Thursday, March 22, 2007

The Magic of Guessing Range part 2

In our last installment we talked about math and using parts of your body as reference in aiding you in guessing range. In this installment we are going discuss battle field reference points and advanced math techniques. It always helpful to have a scratch pad at your table for these techniques.

Battle Field Reference Points

This technique was garnered by watching the movie “Kingdom of Heaven.” In Warhammer Fantasy Battles you cannot pre-measure out into the field, but while you are deploying you can use a ruler to measure spacing between units and leadership radius. You know the depth of your deployment zone what you’re determining is the width. Get a rough idea where the middle of your deployment zone is. Get to know where the middle of each table quarter is. (It is real easy. In a basic game of WHFB it will be 12” in from the left or right table edges at the front of your deployment zone.) Make mental notes or written notes where these points are. Also make written or mental notes where these reference points are in your opponent’s side. (This is accomplished by drawing mental lines from your points to the front of your opponent’s deployment zone.)

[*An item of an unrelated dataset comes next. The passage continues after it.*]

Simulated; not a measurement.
{"formula": "Mn0.5Sc0.5IrSi", "space_group": "Pnma", "property": "random alloy", "of": {"alloy": "Mn1-xScxIrSi", "x": 0.5}, "method": {"name": "r²SCAN on a special quasirandom cell of 48 atoms, at 0 K and without the entropy of mixing", "program": "The DFT code, and icet 4.0 for the arrangement", "known_error": "We have no test on such alloys, and in our tests on eight alloys of two metals, the mixing energy missed the measured or fitted one by 17 meV per atom on average, and by 48 in Cu–Au."}, "notes": ["The cell's spins were started in the antiferromagnetic order that was found for MnIrSi. No other start was tried, so a lower state may exist, and a real alloy's spins may be disordered. The mixing energy is taken from each end member's own lowest state, which for ScIrSi has no moments.", "In our tests on metals, r²SCAN made strong magnets' moments 14% too large on average, and gave moments to many that have no magnetic order, which can also shift a mixing energy."], "structure": {"cell": {"a": 6.391, "b": 3.964, "c": 7.176}, "sites": [[{"Mn": 0.5, "Sc": 0.5}, "4c", 0.0169, 0.25, 0.1788], ["Ir", "4c", 0.16, 0.25, 0.5594], ["Si", "4c", 0.2877, 0.25, 0.8748]], "relaxed_in": "r²SCAN", "starting_structure": "one between the relaxed MnIrSi and ScIrSi, both begun in the structure of MnIrSi, which is a calculated one from the Materials Project"}, "values": {"mixing_energy_meV_per_atom": 25.0, "interaction_parameter_eV_per_shared_site": 0.3, "formation_energy_eV_per_atom": -0.95, "net_spin_moment_μB_per_atom": 0.0, "mean_sizes_of_spin_moments_in_atomic_spheres_μB": {"Mn": 3.94}, "density_g_per_cm3": 9.88, "volume_Å3_per_atom": 15.15, "volume_above_vegards_law_percent": 0.7}, "ground_state": {"method": "r²SCAN", "program": "dft", "energy_above_hull_meV_per_atom": 25}, "notes_on_the_results": {"notes": ["The mixing energy takes the end members on the cell's own k-points, and would be 25.0 meV per atom with them on their usual meshes. In our tests on small cells of metals, the k-points left errors of up to 4 meV per atom in the mixing energy.", "The structure is the supercell's average, in MnIrSi's symmetry, and the atoms lie up to 0.10 Å from its sites. A learned potential took the relaxation's first steps, and DFT finished it.", "The formation energy is relative to antiferromagnetic δ-Mn (lower in r²SCAN than its usual form), hcp Sc (ferromagnetic in r²SCAN, unlike the real metal; the moments lower that metal by about 40 meV per Sc atom), fcc Ir and diamond Si."]}, "run_times": {"this_property": ["r²SCAN single point, 4 runs (12 atoms, spin-polarised): from 10 s (60 k-points) to 26 s (240 k-points, light settings) on 4 vCPUs (AMD EPYC), summing to 80 s.", "r²SCAN single point, 18 runs (spin-polarised): from 10 s (12 atoms, 240 k-points, light settings) to 32 s (24 atoms, 189 k-points, light settings) on 16 vCPUs (AMD EPYC), summing to 5.2 min.", "r²SCAN relaxation, 3 runs (spin-polarised): from 16 s (12 atoms, 224 k-points, 7 steps) to 40 s (24 atoms, 120 k-points, 6 steps) on 16 vCPUs (AMD EPYC), summing to 85 s.", "r²SCAN single point with band energies, 3 runs (24 atoms, 264 k-points, spin-polarised): from 28 s (bands at 15 k-points) to 81 s (bands at 210 k-points) on 16 vCPUs (AMD EPYC), summing to 2.5 min.", "r²SCAN single point with density of states (24 atoms, 70 k-points, 560-point k-mesh for the density of states, spin-polarised): 36 s on 16 vCPUs (AMD EPYC).", "r²SCAN+SOC single point with density of states (24 atoms, 70 k-points, 560-point k-mesh for the density of states): 19 min on 16 vCPUs (AMD EPYC).", "r²SCAN+SOC single point with band energies (24 atoms, 70 k-points, bands at 14 k-points): 5.5 min on 16 vCPUs (AMD EPYC).", "The learned potential PET-MAD, first guess at the structure, which DFT may not use (12 atoms): 14 s on 4 vCPUs (Intel Xeon).", "r²SCAN single point, 3 runs (12 atoms): from 8 s (224 k-points, light settings) to 17 s (450 k-points) on 4 vCPUs (AMD EPYC), summing to 39 s.", "r²SCAN single point, 5 runs: from 7 s (12 atoms, 224 k-points, spin-polarised, light settings) to 4.1 min (48 atoms, 144 k-points, spin-polarised) on 16 vCPUs (AMD EPYC), summing to 5.3 min.", "r²SCAN relaxation, 2 runs: 10 s (12 atoms, 224 k-points, 6 steps) and 3.7 min (48 atoms, 60 k-points, spin-polarised, 5 steps) on 16 vCPUs (AMD EPYC).", "r²SCAN single point with band energies, 2 runs (12 atoms, 224 k-points): 11 s (bands at 226 k-points) and 17 s (bands at 652 k-points) on 16 vCPUs (AMD EPYC).", "r²SCAN single point with band energies (12 atoms, 224 k-points, bands at 32 k-points): 13 s on 4 vCPUs (AMD EPYC).", "The learned potential PET-OMat, relaxations of the shaken end members, with the choice of their supercell (48 atoms): 23 s on 4 vCPUs (Intel Xeon).", "icet and the learned potential PET-OMat, search for a special quasirandom structure, and its relaxation to start DFT from (48 atoms): 29 s on 4 vCPUs (Intel Xeon).", "Together these used 12 vCPU-hours.", "Of these, the runs added for a random alloy's supercell (methods run: r²SCAN, a learned potential) used 5.2 vCPU-hours.", "A calculation may also rest on runs that weren't added for it.", "Its runs, timed or not, include those on its pure end members."]}}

Now that you have made a mental or written map where these point are you are ready to apply step two.

Advanced Mathematics

Scarecrow in “The Wizard of Oz” summed up the principle we are going to use: Pythagorean Theorem. It states: In any right triangle the length of the hypotenuse is equal to the sum of the squares of the two sides. Simply put a2 + b2 = c2. This is where we combine techniques.

Using our battle field references, we can now determine where a unit is on the field plus or minus to the closest point. So now all we do is apply a little math and we will know exactly where they are.

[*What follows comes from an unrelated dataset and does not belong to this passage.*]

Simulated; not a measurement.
{"material": "amorphous La₅₆Al₄₄ oxynitride with 30% N", "nominal_atomic_percent": {"Al": 19.09, "La": 24.3, "N": 16.98, "O": 39.62}, "how_its_cells_were_made": "The learned potential PET-MAD-S 1.6 cooled 6 melts of about 99 atoms (starting temperature 3500 to 4100 K) at 78 to 90 K/ps, with its pressure corrected to DFT's, to 45% of their starting temperature, and then to 300 K in a few ps. VASP, in r²SCAN+rVV10 without spin, then relaxed each glass's atoms and volume at 0 K. Springs kept the hot anions from pairing. So fast a quench leaves more disorder than a real glass has, and the composition may really crystallise or unmix.", "cell": "Number 2 of 6. One cell's values scatter about the glass's.", "atoms_in_the_cell": {"Al": 19, "La": 24, "N": 17, "O": 39}, "structure": {"method": "A learned potential's quench, last relaxed in r²SCAN+rVV10 by our DFT code.", "cubic_cell_side_angstrom": 11.408, "positions_angstrom": {"Al": [[0.58, 1.36, 8.82], [10.53, 1.17, 6.24], [7.51, 7.71, 0.06], [2.49, 11.17, 10.53], [4.74, 1.39, 5.14], [4.65, 4.24, 9.72], [6.17, 2.24, 9.18], [0.22, 3.7, 2.8], [0.21, 5.97, 0.73], [3.63, 1.26, 8.09], [2.26, 6.29, 2.95], [3.61, 4.13, 3.6], [6.03, 9.0, 1.72], [9.46, 8.12, 2.62], [8.02, 6.29, 5.12], [5.39, 7.06, 3.95], [9.35, 8.44, 5.84], [10.75, 3.84, 10.78], [7.71, 4.64, 10.31]], "La": [[9.21, 3.55, 7.66], [1.77, 2.27, 5.23], [9.87, 7.03, 8.94], [3.36, 7.11, 10.76], [7.76, 2.66, 4.21], [1.51, 4.64, 8.6], [5.67, 10.22, 10.15], [7.25, 0.21, 7.0], [9.43, 10.62, 9.82], [8.81, 5.32, 2.13], [5.51, 4.22, 6.72], [4.68, 9.83, 5.67], [2.26, 3.08, 0.65], [3.86, 11.34, 2.29], [11.31, 5.5, 5.28], [7.7, 10.48, 3.52], [0.89, 9.55, 4.57], [5.52, 4.85, 1.28], [7.54, 1.51, 0.59], [10.85, 0.48, 2.28], [6.51, 7.38, 8.15], [3.03, 6.83, 6.29], [0.65, 8.97, 0.85], [1.26, 9.33, 8.34]], "N": [[11.16, 4.21, 1.13], [6.34, 0.65, 4.66], [1.74, 6.87, 1.21], [7.87, 8.59, 9.84], [7.02, 0.63, 9.62], [4.27, 3.16, 5.04], [9.46, 7.26, 4.31], [5.3, 8.88, 3.44], [0.53, 2.87, 9.82], [4.4, 2.8, 8.62], [3.51, 4.79, 11.01], [4.08, 5.93, 3.28], [1.72, 4.53, 3.45], [7.86, 8.46, 1.77], [5.97, 10.83, 1.17], [6.24, 3.55, 10.5], [7.65, 5.9, 0.19]], "O": [[2.02, 4.82, 6.39], [11.02, 8.82, 9.99], [5.81, 9.55, 7.69], [8.26, 7.28, 6.64], [8.87, 1.58, 5.96], [10.18, 4.02, 3.76], [10.86, 8.57, 6.79], [2.16, 7.19, 8.6], [11.21, 2.82, 6.35], [10.39, 9.6, 2.86], [9.62, 0.32, 0.27], [5.58, 7.99, 0.25], [6.89, 6.1, 3.75], [6.97, 2.64, 7.62], [1.54, 7.22, 4.35], [10.42, 7.11, 1.45], [5.3, 7.08, 5.81], [2.6, 9.44, 10.88], [4.71, 0.71, 6.8], [1.93, 1.42, 7.62], [3.65, 11.32, 9.23], [2.52, 9.17, 6.3], [0.9, 11.33, 9.83], [9.09, 3.51, 10.35], [4.08, 3.15, 2.16], [8.48, 9.95, 5.69], [10.81, 5.37, 7.56], [7.32, 3.48, 2.02], [4.76, 5.66, 8.55], [2.8, 0.83, 0.43], [8.69, 1.06, 2.8], [11.26, 5.64, 10.39], [8.0, 4.64, 5.78], [1.65, 10.27, 2.48], [7.98, 5.42, 8.73], [0.07, 0.32, 5.05], [3.37, 0.39, 4.54], [10.53, 0.68, 7.97], [0.91, 2.08, 2.8]]}}, "density": {"method": "The volume that VASP's r²SCAN+rVV10 gave after the learned potential's quench.", "known_error": "It was 4% from the measured density (root mean square) in 45 oxide glasses and dense films.", "g_per_cm3": 5.27}, "thermal_conductivity": {"method": "Calculated by the harmonic theory of Allen and Feldman, in r²SCAN+rVV10 without spin, by our plane-wave PAW DFT code. That relaxed the cell's atoms again at its volume, to 0.003 eV/Å, and found its force constants by perturbation theory, at 500 eV and Γ. They were interpolated to 4×4×4 wavevectors, with the long-ranged forces of the Born charges. A mode's diffusivity sums its couplings to the others by the heat flux, and we gave that sum's delta function a Gaussian's standard deviation of 1.1 meV, which is four spacings of the lower half of the modes. The modes have Bose–Einstein statistics, and the structure is frozen at every temperature. Anharmonicity, the long free paths of sound waves, any electrons' heat and a film's interfaces are left out.", "known_error": "It usually reads low, and it failed its check on films. For about 55 bulk oxide glasses at room temperature, it gave a median 0.8 of the measured value, and 0.65 to 1.1 for eight in ten. About a quarter of those were measured as diffusivities, which we multiplied by our own heat capacities. For 19 oxide and nitride films the median was 0.8 too, but that range was 0.5 to 1.6, and it predicted the changes between one laboratory's films no better than assuming none. In–Zn and In–Ga–Zn oxides read 0.45 to 0.75, and no oxide of Hf or Zr could be checked. Other temperatures are nearly unchecked, and the cold values can be much lower still, as Si₃N₄'s was at 100 K.", "at_300_k_w_per_m_k": 0.773, "along_x_y_and_z_at_300_k_w_per_m_k": [0.737, 0.745, 0.836], "by_temperature_w_per_m_k": {"100 K": 0.398, "150 K": 0.546, "200 K": 0.65, "250 K": 0.722, "300 K": 0.773, "400 K": 0.834, "500 K": 0.868, "600 K": 0.888}}, "dielectric_response": {"method": "Perturbation theory in r²SCAN+rVV10 by our DFT code, on a shifted 2×2×2 mesh, with the ions' part from the harmonic modes at Γ. One soft mode can dominate that part in a cell.", "known_error": "These weren't themselves checked against measurements. In 356 oxide cells both constants were a median 2% above those of a method in VASP, whose static constant erred by about 25% against measured oxides. That one was 1.6 to 1.8 times too high for five of nine films with much La or Zr, and only 0.4 to 0.6 of the four highest measured constants, those of Nb₂O₅, SrTa₂O₆, LaLuO₃ and a bismuth borate.", "electronic_dielectric_constant": 4.41, "static_dielectric_constant": 23.2, "mean_born_charges_e": {"Al": 2.48, "La": 4.03, "N": -2.77, "O": -2.48}}, "run_times": ["r²SCAN+rVV10 relaxation, perturbation theory with a field and Allen–Feldman sums in our DFT code (99 atoms): 539 s on 16 vCPUs (AMD EPYC)."]}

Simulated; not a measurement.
{"formula": "Sc2AuZn16", "space_group": "R3m", "property": "optical response and colour of a metal", "method": {"name": "r²SCAN", "program": "dft", "known_error": "In our tests on 21 metals, its reflectance near 633 nm missed the measured one by 4 percentage points in the median, but by 19 to 28 in copper, TiN and AuAl₂, and in an earlier test by 38 in VN."}, "notes": ["The spectrum is that of independent particles, without local fields or spin–orbit coupling. The free electrons' damping isn't calculated, but taken as 0.1 eV. The transitions between bands are smeared by 0.1 eV, and their lifetimes, which would smooth peaks and dips, are left out.", "A reflectance is a flat surface's at normal incidence, and the colour is that of its mirror reflection in daylight. They and ε are means over polarisations. The film is free-standing and has that mean ε, and the sunlight is AM1.5G. The sphere is far smaller than the wavelength, and a value for a range is a mean over photon energy. The dip is the lowest clear local minimum from 390 to 750 nm, and its place is only rough.", "The lowest plasmon is taken as the first energy at which ε₁ rises through zero with an ε₂ under 2, or under 5 if that zero is sharp. The strongest peak of energy loss can lie far higher. Over 8 eV ε₁ often grazes zero, so the plasmon can be many eV wide, and another zero could have counted. Its energy hasn't been tested against measurement."], "structure": {"cell": {"a": 8.767, "c": 12.89}, "sites": [["Sc", "3a", 0, 0, 0], ["Sc", "3a", 0, 0, 0.33], ["Au", "3a", 0, 0, 0.5631], ["Zn", "3a", 0, 0, 0.7701], ["Zn", "9b", 0.1607, 0.8393, 0.1515], ["Zn", "9b", 0.1687, 0.8313, 0.4993], ["Zn", "9b", 0.1723, 0.8277, 0.8469], ["Zn", "18c", 0.0312, 0.3639, 0.3323]], "relaxed_in": "r²SCAN", "starting_structure": "a calculated one from the Alexandria database"}, "values": {"unscreened_plasma_energy_of_free_electrons_eV": 3.82, "polarisation_of_plasmon_and_onset": "none, as they are those of the mean ε", "lowest_plasmon_eV": 12.63, "interband_onset_eV": null, "reflectance_percent": {"450 nm": 60, "550 nm": 56, "633 nm": 54, "650 nm": 55}, "permittivity_at_633_nm": {"ε1": 2.0, "ε2": 23}, "dip_in_reflectance": {"wavelength_nm": 620, "reflectance_percent": 54}, "interband_ε2": {"0.5 eV": 134, "0.75 eV": 67, "1 eV": 39, "1.25 eV": 27, "1.5 eV": 23, "2 eV": 23, "3 eV": 25, "5 eV": 5.2}, "colour_CIELAB": {"L*": 79, "a*": 1, "b*": -4, "C*": 4}, "sunlight_absorbed_by_an_opaque_piece_percent": 36, "daylight_through_a_10_nm_film_percent": 18, "width_of_hyperbolic_range_eV": 0.0, "absorption_of_a_small_sphere_in_water_um2_per_um3": {"400 to 700 nm": 10, "700 to 1350 nm": 5.1}, "mean_interband_ε2_from_800_to_2500_nm": 50}, "ground_state": {"method": "r²SCAN", "program": "dft", "energy_above_hull_meV_per_atom": 2, "magnetic_order": "none"}, "notes_on_the_results": {"notes": ["The mean ε₁ first rises through zero at 1.76 eV, but with an ε₂ of 23 that is too damped to count as a plasmon. The lowest zero that is sharp, or has little loss, is the plasmon at 12.63 eV.", "Up to 8 eV, the mean ε₂ of the transitions between bands has a local peak of 27 at 2.7 eV. It is already over 1 at 0.3 eV, the lowest energy that is looked at, so no onset is given. A clear window, in which it stays under 1 just above the plasmon, is looked for only where the plasmon lies under 5 eV.", "At 633 nm, depending on the polarisation, it reflects 55% across c and 53% along c, a contrast of 2 points.", "The absorption of a small sphere of it in water has no strong, clear peak between 0.5 and 5 eV, but rises to 59 μm² per μm³ by 5 eV. The sphere's plasmon needs ε₁ near −3.5 and a small ε₂.", "From 1.69 eV to 1.87 eV, ε₁ is negative for one polarisation and positive for another, and that is the widest of several such stretches. But to count as hyperbolic it has to be larger in size than ε₂ in both, and no such range is 0.05 eV wide. Within that stretch it comes nearest at 1.80 eV, where ε is 1.3 + 23i across c and −1.3 + 21i along c."]}, "run_times": {"this_property": ["r²SCAN single point with independent-particle optics (19 atoms, 200 k-points, 215 bands, k·p interpolation between the k-points): 3.5 min on 4 vCPUs (AMD EPYC)."]}}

Example: Enemy unit is 6” out of their 12” deployment zone and 6” to your left of the center line of the table. Your Empire Mortar is at 6” in your deployment zone and 12” from your right table edge. This means that your opponent’s unit is 18” to the left of your mortar and 24” forward. This makes their unit exactly 30” away from your mortar.

Tips on These Techniques

First and foremost: work on these calculations during your opponent’s turn. This will speed up how long you take during your turn. Next you want to practice. If you practice you will increase your speed, and after a while you’ll be able to eyeball ranges. Third don’t be afraid of over or under guessing you will improve with time.

Tricks of the Trade

Tip 1 A very common occurrence in WHFB is to see your opponent measure the distance between their missile troops and your troops to see if they are in range. This measurement works both ways. So the tip is never let any measurement get wasted. If you get quick enough you’ll be able to see potential charge distances, firing distances, and other items that are considered guesses.

For example I had an opponent not believe that I was in range with a Whirlwind shot I had made, and asked me to measure it out. I measured the distance for him, but as I was doing this I made mental notes of everything that I could possibly hit.

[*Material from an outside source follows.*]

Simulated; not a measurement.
{"formula": "BaPd2Sn2", "space_group": "C2/m", "property": "optical response and colour of a metal", "method": {"name": "r²SCAN", "program": "dft", "known_error": "In our tests on 21 metals, its reflectance near 633 nm missed the measured one by 4 percentage points in the median, but by 19 to 28 in copper, TiN and AuAl₂, and in an earlier test by 38 in VN."}, "notes": ["The spectrum is that of independent particles, without local fields or spin–orbit coupling. The free electrons' damping isn't calculated, but taken as 0.1 eV. The transitions between bands are smeared by 0.1 eV, and their lifetimes, which would smooth peaks and dips, are left out.", "A reflectance is a flat surface's at normal incidence, and the colour is that of its mirror reflection in daylight. They and ε are means over polarisations. The film is free-standing and has that mean ε, and the sunlight is AM1.5G. The sphere is far smaller than the wavelength, and a value for a range is a mean over photon energy.", "The lowest plasmon is taken as the first energy at which ε₁ rises through zero with an ε₂ under 2, or under 5 if that zero is sharp. The strongest peak of energy loss can lie far higher. Over 8 eV ε₁ often grazes zero, so the plasmon can be many eV wide, and another zero could have counted. Its energy hasn't been tested against measurement."], "caution": "The crystal's structure or ground state is in some doubt; see the notes after the results.", "structure": {"cell": {"a": 11.585, "b": 4.746, "c": 4.94, "beta": 111.14}, "sites": [["Ba", "2a", 0, 0, 0], ["Pd", "4i", 0.2493, 0, 0.8135], ["Sn", "4i", 0.3518, 0, 0.3946]], "relaxed_in": "r²SCAN", "starting_structure": "a calculated one, made by putting other elements into a structure from the Materials Project or the Crystallography Open Database and relaxing it with the learned potential PET-OMat"}, "values": {"unscreened_plasma_energy_of_free_electrons_eV": 4.35, "least_unscreened_plasma_energy_over_polarisations_eV": 3.94, "polarisation_of_plasmon_and_onset": "in the direction in which the crystal conducts best", "lowest_plasmon_eV": 11.09, "interband_onset_eV": null, "reflectance_percent": {"450 nm": 38, "550 nm": 55, "633 nm": 59, "650 nm": 58}, "permittivity_at_633_nm": {"ε1": -6.3, "ε2": 14}, "interband_ε2": {"0.5 eV": 35, "0.75 eV": 23, "1 eV": 21, "1.25 eV": 22, "1.5 eV": 17, "2 eV": 13, "3 eV": 7.0, "5 eV": 6.9}, "plasmonic_quality_−ε1/ε2_at_633_nm": 0.44, "colour_CIELAB": {"L*": 78, "a*": 1, "b*": 18, "C*": 18}, "sunlight_absorbed_by_an_opaque_piece_percent": 43, "daylight_through_a_10_nm_film_percent": 41, "width_of_hyperbolic_range_eV": 0.0, "absorption_of_a_small_sphere_in_water_um2_per_um3": {"400 to 700 nm": 28, "700 to 1350 nm": 7.1}, "mean_interband_ε2_from_800_to_2500_nm": 23}, "ground_state": {"method": "r²SCAN", "program": "dft", "energy_above_hull_meV_per_atom": 7, "magnetic_order": "none"}, "notes_on_the_results": {"notes": ["The free electrons' plasma energy is 4.35 eV (4.7 along b, 4.4 at 6° from a and 3.9 nearly perpendicular to the ab plane). The plasmon is given for light polarised in the direction in which the crystal conducts best. That polarisation's ε₁ first rises through zero at 3.14 eV, but with an ε₂ of 6.3 that is too damped to count as a plasmon. The lowest zero that is sharp, or has little loss, is the plasmon at 11.09 eV.", "For light polarised in the direction in which the crystal conducts best, the ε₂ of the transitions between bands is already over 1 at 0.3 eV, the lowest energy that is looked at, so no onset is given. A clear window, in which it stays under 1 just above the plasmon, is looked for only where the plasmon lies under 5 eV.", "At 633 nm, depending on the polarisation, the reflectance runs from 55 to 63%, a contrast of 8 points.", "Between 0.5 and 5 eV, a small sphere of it in water absorbs with its most prominent peak at 2.40 eV, where its cross-section for each volume is 36 μm² per μm³ and ε is −1.8 + 5.0i for the polarisation that absorbs most. By 5 eV that cross-section has risen further, to 67. The sphere's plasmon needs ε₁ near −3.5 and a small ε₂.", "From 3.83 eV to 5.00 eV, ε₁ is negative for one polarisation and positive for another, and that is the widest of several such stretches. But to count as hyperbolic it has to be larger in size than ε₂ in both, and no such range is 0.05 eV wide. Within that stretch it comes nearest at 4.16 eV, where ε is −2.8 + 7.8i at 3° from c and 3.2 + 8.1i nearly perpendicular to the bc plane.", "The remaining notes are on the crystal's structure and ground state.", "The crystal lies 7 meV per atom above another structure of this formula, one from OQMD in space group P2_1/m."]}, "run_times": {"this_property": ["r²SCAN single point with independent-particle optics (5 atoms, 480 k-points, 240-point k-mesh for the optics, 90 bands, k·p interpolation between the k-points): 74 s on 4 vCPUs (AMD EPYC)."]}}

Tip 2 Mark your deployment zone short at the beginning of the game. You can mark it short, at most, by about an inch to an inch and a half. The human eye, and most casual observers, won’t be able to tell 10 1/2” and 12” apart. It looks pretty close. If your opponent is working under the assumption that you deployed 12” in when you really deployed at 10” then you might experience a failed charge or they miss with missile troops. I’ve seen many a dwarf player do this so that they get the ability to charge.